With the release last week of the National Defence Strategy and the Integrated Investment Program (the acquisition plan), Marles has responded to the review with a spending scheme that incorporates the major upgrades in naval and long-distance strike capability.

Fuller details of where cuts will be made should be in the forthcoming budget papers, but they include the cancellation of two large naval support vessels, cuts to upgrades of Canberra-based facilities, delaying purchase of another squadron of Lockheed Martin F-35 Lightnings, and last year’s 70 percent cut to the number of  new infantry fighting vehicles.

Besides the submarine program, which will absorb between $53 billion and $63 billion over the next decade, a further $51 billion to $69 billion is being spent on new ships.

Spending on acquiring maritime capabilities will reach $125 billion over the next decade, which is 38 percent of the value of all acquisitions in the period. The 2020 Force Structure Plan, prepared and published before the AUKUS agreement, anticipated that 28 percent  of acquisition spending would go to maritime capabilities.

It is a big shift in priorities. Acquisition spending for the air domain has fallen from 24 percent in 2020 to only 14 percent now.  The share going to the land domain has dropped from 20 percent to 16 percent, though cyber has risen from 6 percent to 7 percent and space from 2 percent to 3 percent.

The distribution of defence spending between capability acquisition, sustainment and workforce, which has historically been about even, becomes much more focused on equipment purchases.

The share of spending on new capabilities will rise from 34 percent in 2024–25 to 44 percent by 2033–34, while sustainment drops from 34 percent to 30 percent and the workforce drops from 33 percent to 26 percent.

Over the next decade, spending on new equipment is expected to rise at an annual rate of 9 percent; meanwhile sustainment spending will grow at 5 percent a year and funding for the workforce at 4 percent a year.

The rate of growth in the Defence budget will begin to increase from 2027–28, which will be the final year in the four-year forward estimate period in next month’s budget. Figures in the new National Defence Strategy show annual increases in resourcing of about 5 percent over the next three years but then 11 percent in 2027–28, to $67.9 billion; the following year’s rise will be similar.

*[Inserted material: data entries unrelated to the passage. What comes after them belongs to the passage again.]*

DFT results

Compound  Symmetry  Functional  Remark  Formation energy [eV/atom]
Ca3Sb2S4Te2  R-3m, rhombohedral  r2SCAN+rVV10  -  -1.45
Ge4P5N3  R3, rhombohedral  PET-OMAD-S (machine-learned potential)  -  0.15
Au2MgF8  C2/m, monoclinic  DFT-r2SCAN  doubtful: it includes the strain energy of another functional's geometry  -1.90
Ti3TaC2  Pm, monoclinic  DFT-PBEsol  -  -0.68
A15 Mo3Pt  Pm-3n  MACE-MPA-0 (machine-learned potential)  -  -0.13
Mo2InKO8  P-3m1, trigonal  rMS-RPBEl  -  -1.86
Ca2AuZn2  Immm  PET-OMat-S (machine-learned potential)  -  -0.48
Bi2CaBa2  P-3m1, trigonal  PBEsol+D3(BJ)  -  -0.88
Cd6S5Se  P31m  PBEsol+D3  doubtful: it includes the strain energy of another functional's geometry  -0.65
NbAlPb2O6  I4/m, tetragonal  DFT-PBEsol  -  -2.21
Ag2KSbSe4  I-42m, tetragonal  r2SCAN-L  -  -0.43
GaNi2Pt  I-4m2, tetragonal  r2SCAN+rVV10  doubtful: it includes the strain energy of another functional's geometry  -0.38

Computed values

Compound	Space group	System	Theory	Remark	Result
Ca2ZrO4	Pbam	Zr on Ca's site	HSE	further charges may be stable	E(2+/+) - E_VBM 4.80 eV; E_CBM - E(2+/+) 0.66 eV; E(+/0) - E_VBM 5.13 eV; E_CBM - E(+/0) 0.34 eV
BaIrZnGa2 (100) surface	P4/mmm	top layer IrZnGa, then BaGa	r²SCAN	-	WF 4.6 eV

crystal & system & method & remark & result \\
\hline
decomposition of TiF$_3$* to TiF$_2$* + F* over silicon-terminated C54 TiSi$_2$(111) with additional preadsorbed silicon (8.8 atoms/nm²) & simulation cell of 1.36 nm² in the surface plane & optB88-vdW//rev-vdW-DF2 & this method puts whole depositions too far uphill & surface reaction energy ΔE, each adsorbate in its own cell -0.02 eV \\
hydrogen-terminated Si(001)-2×1 surface, in-plane strain +3.0% (positive = tensile) & reaction H(g) + H* → H2(g) (abstraction by a radical) at a surface Si atom, 2.51 nm² slab cell & r²SCAN+rVV10 & not checked against measurements & reaction energy with both reactants and products at infinite separation -1.19 eV; energy of the adsorbed products relative to the separated reactants, before desorption -1.21 eV; desorption energy of the gaseous product 0.02 eV \\
bare W(110) & reaction HfCl4 → HfCl3* + Cl* at a full inhibitor layer of tris(dimethylamino)(methyl)silane (bound by SiMe(NMe2)3 → SiC5H15N2* + C2H6N*; 1.3 per nm²), 1.48 nm² cell & rev-vdW-DF2//r²SCAN+rVV10 & not checked against measurements; a product has no bond to the surface, and might desorb; other bonds change too; the inhibitors move aside, over an unknown barrier & energy change of reaction from isolated reactants to adsorbed products -1.32 eV \\
amorphous Ta$_2$O$_5$ surface bearing 4.7 OH groups per nm² & reaction [C4H9S]* + MoO2Cl2 → Cl* + [C4H9S]MoO2Cl at a full inhibitor layer of butanethiol (bound by BuSH + OH* → C4H9S* + H2O; 3.1 per nm²), lateral cell area: 1.27 nm² & ωB97M-V//r²SCAN+rVV10 & not checked against measurements; one patch of a glass that a learned potential made; the slab has a lower form & energy change of reaction from isolated reactants to adsorbed products -1.13 eV; reaction energy to the fully separated products, referenced to the separated reactants 0.08 eV \\
CH$_3$(ads) → CH$_2$(ads) + H(ads) on the Ir(211) surface & - & rev-vdW-DF2 & not checked against measurements & surface reaction energy ΔE, each adsorbate in its own cell -0.44 eV \\
reaction CHCHCHCHCHCHO* + O* → CHCHCHCHCHCO* + OH* on the Rh(111) surface & - & r²SCAN+rVV10//rev-vdW-DF2 & not checked against measurements; the slab's lower magnetic state isn't used & surface reaction energy ΔE, each adsorbate in its own cell -0.08 eV \\
reaction Mo((CH3)3CN)2(N(CH3)2)2* + H* → Mo((CH3)3CN)2(N(CH3)2)* + HN(CH3)2* on Mo(111) & - & r²SCAN+rVV10//rev-vdW-DF2 & this method puts whole depositions too far uphill & surface reaction energy ΔE, each adsorbate in its own cell -1.02 eV \\
bare platinum(111) & reaction SiMe2(NMe2)2 → SiMe2(NMe2)* + NMe2* (SiMe2(NMe2)2 = bis(dimethylamino)dimethylsilane), lateral cell area: 1.07 nm² & optB88-vdW//r²SCAN+rVV10 & not checked against measurements; its electronic state is in doubt & E(adsorbed products) − E(separated reactants), with the surface annealed -2.11 eV \\
reaction Co(Cp)* + H* → Co* + CpH* on Al/Co-terminated CoAl(110) & - & RPBE//rev-vdW-DF2 & this method puts whole depositions too far uphill; may include the slab's own magnetism; the program warned about an electronic state & surface reaction energy ΔE, each adsorbate in its own cell 1.11 eV \\
clean (100)-oriented TiC surface & reaction BuSH → SBu* + H* (by S-H scission; BuSH = butanethiol), lateral cell area: 1.21 nm² & r²SCAN+rVV10 & not checked against measurements & E(adsorbed products) − E(separated reactants), with the surface annealed -1.76 eV \\
compacted amorphous SiO$_2$ & reaction Si-O + H2O → Si-OH + H-O of one molecule with one Si-O bond, lowest value found among bonds of this type & r²SCAN on r²SCAN+rVV10 geometries & the same calculation in r2SCAN+rVV10 missed its lab check on reaction energies; the glass is a bond-switching model & reaction energy ΔE referenced to the isolated molecule and the bare glass, negative if favorable -0.69 eV \\
bare ruthenium(0001) & reaction [C4H9O3P]H* + HfCp(NMe2)3 → [C4H9O3P]Hf(C5H5)(NMe2)2* + HNMe2 (HfCp(NMe2)3 = (cyclopentadienyl)tris(dimethylamido)hafnium) at a full inhibitor layer of butylphosphonic acid (bound by BuPO3H2 → PC4H10O3* + ½ H2; 5.7 per nm²), less one molecule per cell,, lateral cell area: 1.57 nm² & optB88-vdW//r²SCAN+rVV10 & not checked against measurements; a spectator ligand has slipped on or left its metal; the reference layer relaxed to a lower form; the separated products may be too high & reaction energy to the fully separated products, referenced to the separated reactants 1.35 eV \\
the reaction SiHN(C(CH3)(NCH3))(CH3)* → Me-amd* + SiH* on Si-terminated NiSi2(111) & Me-amd: N,N'-dimethylacetamidinate & r²SCAN+rVV10//rev-vdW-DF2 & not checked against measurements & surface reaction energy ΔE, each adsorbate in its own cell 0.07 eV \\
the reaction AlH(CH3)* → Al(CH3)* + H* on Al/Ir-terminated IrAl(110) & - & r²SCAN+rVV10//rev-vdW-DF2 & this method puts whole depositions too far uphill; a bond is so stretched that an adsorbate may be little more than its pieces & surface reaction energy ΔE, each adsorbate in its own cell -0.05 eV \\
disordered RuO2 layer on Ru(0001), with 3.8 OH per nm² (a model of ruthenium's native oxide) & reaction O-H* + Ru(tmm)(CO)3 → O-Ru(CO)3(tmm·H)* (Ru(tmm)(CO)3 = tricarbonyl(trimethylenemethane)ruthenium) at a full inhibitor layer of bis(dimethylamino)dimethylsilane (bound by SiMe2(NMe2)2 + H* → SiC4H12N* + C2H7N; 1.9 per nm²), 1.57 nm² cell & r²SCAN+rVV10 & not checked against measurements; one patch of a glass that a learned potential made; other bonds change too & energy change of reaction from isolated reactants to adsorbed products 0.34 eV \\
hydroxylated m-ZrO$_2$(-111), bridging OH coverage 4.5 nm⁻² & reaction O-H* + MoCl5 → O-MoCl4* + HCl at a full inhibitor layer of butanethiol (bound by BuSH + OH* → C4H9S* + H2O; 3.0 per nm²), less one molecule per cell,, lateral cell area: 1.33 nm² & optB88-vdW//r²SCAN+rVV10 & not checked against measurements & reaction energy to the fully separated products, referenced to the separated reactants -0.99 eV \\
amorphous HfO$_2$ surface bearing 6.7 OH groups per nm² & reaction C5H13O2Si* + H2O → C5H14O3Si + H* at a full inhibitor layer of trimethoxy(propyl)silane (bound by Si(nPr)(OMe)3 + H* → SiC5H13O2* + CH4O; 2.5 per nm²), lateral cell area: 1.19 nm² & optB88-vdW//r²SCAN+rVV10 & r2SCAN+rVV10 missed its lab check on layers' densities and losses; one patch of a glass that a learned potential made & energy change of reaction from isolated reactants to adsorbed products -0.17 eV; reaction energy to the fully separated products, referenced to the separated reactants 1.27 eV; desorption energy of the gaseous by-product 1.44 eV \\
a-SiOₓ (x = 1.75, Si$_{40}$O$_{70}$ model) & reaction Si-O + NH3 → Si-NH2 + H-O of one molecule with one Si-O bond, lowest value found among bonds of this type & PBE0-D3(BJ) on r²SCAN+rVV10 geometries & the same calculation in r2SCAN+rVV10 missed its lab check on reaction energies; the glass is a bond-switching model & reaction energy ΔE referenced to the isolated molecule and the bare glass, negative if favorable -0.22 eV \\
Si-terminated Mo$_3$Si(110) surface reaction Cp → cyclo[CCHCHCHCH] + H (all species adsorbed) & - & rev-vdW-DF2 & not checked against measurements & surface reaction energy ΔE, each adsorbate in its own cell 0.00 eV \\
dissociation of adsorbed Ta(N(CH$_3$)$_2$)3 into adsorbed Ta(N(CH$_3$)$_2$)2 and N(CH$_3$)$_2$ on Si-terminated TaSi$_2$(10-12) & - & optB88-vdW//rev-vdW-DF2 & this method puts whole depositions too far uphill & surface reaction energy ΔE, each adsorbate in its own cell -0.32 eV \\
the reaction Ti(HN(CH3)2)N* → TiN* + HN(CH3)2* on N/Ti-terminated TiN(100) & - & optB88-vdW//rev-vdW-DF2 & this method puts whole depositions too far uphill & surface reaction energy ΔE, each adsorbate in its own cell 0.32 eV \\
surface reaction SiClI$_2$_ads → SiI$_2$_ads + Cl_ads on NiSi(111), Ni/Si termination & - & RPBE//rev-vdW-DF2 & not checked against measurements; the surface itself rearranges; a bond is so stretched that an adsorbate may be little more than its pieces & surface reaction energy ΔE, each adsorbate in its own cell -0.72 eV \\
the reaction Mo(NH3)Cl* → MoCl* + NH3* on Mo/N-terminated β-Mo2N(001) & - & r²SCAN+rVV10//rev-vdW-DF2 & this method puts whole depositions too far uphill; the program warned about an electronic state & surface reaction energy ΔE, each adsorbate in its own cell -0.01 eV \\
amorphous TiO2 with 4.1 OH per nm² & reaction [C5H7O2]* + HfCl4 → Cl* + [C5H7O2]HfCl3* at a full inhibitor layer of acetylacetone (enol) (bound by Hacac + OH* → C5H7O2* + H2O; 2.0 per nm²), 1.46 nm² cell & rev-vdW-DF2//r²SCAN+rVV10 & not checked against measurements; one patch of a glass that a learned potential made & energy change of reaction from isolated reactants to adsorbed products -0.81 eV \\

Marles said the government would spend $5.7 billion more over the next four years than was provided when the government came to office in 2022.

That includes $3 billion in 2027–28, a new $1 billion injection over the next four years included in the National Defence Strategy, and $1.7 billion for new ships, the latter part of $11.1 billion new outlays over a decade announced in February following an independent review of naval forces.

Last year’s budget included an additional $30.4 billion from 2027–28 to 2032–33.  The passage of another year shifts the 10-year horizon out by a year and adds another $9 billion to the total, while the response to the naval review lifts outlays over the decade to $50 billion.

Marles says that by 2033–34 the annual defence budget will reach $100 billion, which would be equivalent to 2.4 percent of GDP. That is an increase from 2.0 percent in 2021-22 and a low of 1.6% in 2012-13, in the wake of the global financial crisis.

Overseeing such a significant re-shaping of defence planning, with a financial map incorporated in the budget, is a significant achievement for Marles. It follows his similar success in turning the ambitious but ill-defined AUKUS concept into an operational strategy last year.  Now that the National Defence Strategy and plans for AUKUS have been set out, the challenge will be in the implementation.